Filed within days of each other in March, Ney-Kanjorski and H.R. 1182, the Prohibit Predatory Lending Act, introduced by North Carolina Democrats Reps. Brad Miller and Melvin Watt, both expand the scope of the Home Ownership and Equity Protection Act (HOEPA), the federal law regulating high-cost home loans.
The key difference between the two bills is that under Ney-Kanjorski, the uniform national standard would preempt state and local predatory lending laws, while Miller-Watt-based on North Carolina's landmark predatory lending law--would tighten HOEPA while permitting states and localities to maintain their own abusive-lending restrictions.
MBA has expressed support for Ney-Kanjorski as a "superior bill" because pre-emption would lift the serious compliance burden as lenders grapple with a patchwork of state and local lending requirements.
Kanjorski said a uniform national standard is needed both to protect the industry from the hodgepodge of confusing and conflicting predatory lending regulations at all levels of government as well as to protect consumers in the 26 states that offer little or no legislative protection against subprime lending abuses.
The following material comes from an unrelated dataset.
DFT results

| Compound | Space group | Theory | Hole effective mass (harmonic mean over directions) [m_e] | Arithmetic mean of the Voigt and Reuss shear moduli [GPa] | VRH Young's modulus [GPa] | ω_max(Γ) of the simulation cell [cm⁻¹] | Alloy formation enthalpy from the Cmme parent compounds CsLiHgTe₂ and RbLiHgTe₂ [meV per atom] | Poisson's ratio (Voigt–Reuss–Hill average) |
|---|---|---|---|---|---|---|---|---|
| CsRbLi₂Hg₂Te₄ | Cmm2, orthorhombic | PBEsol | 1.138 | 6.96 | 18.17 | 319.2 | 1.173 | 0.306 |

"The piece of legislation that Bob Ney and I support, as I said, is not the best, but it's a good attempt. It's not really the solution to the problem," said Kanjorski. "The solution to the problem is going to come from industries like yours."
In the wake of the devastation caused by Hurricane Katrina, Kanjorski noted the storm and its fallout have "changed the legislative dynamic" in Congress this fall. "I think some important pieces of legislation will be pushed back to next year because of the hurricane," he warned.
While he didn't specify which bills he expected would be pushed back. Kanjorski did say the top priorities Congress will have to deal with post-Katrina include the appropriations bills and the renewal of the Terrorism Risk Insurance Act of 2002, which is due to expire at the end of the year.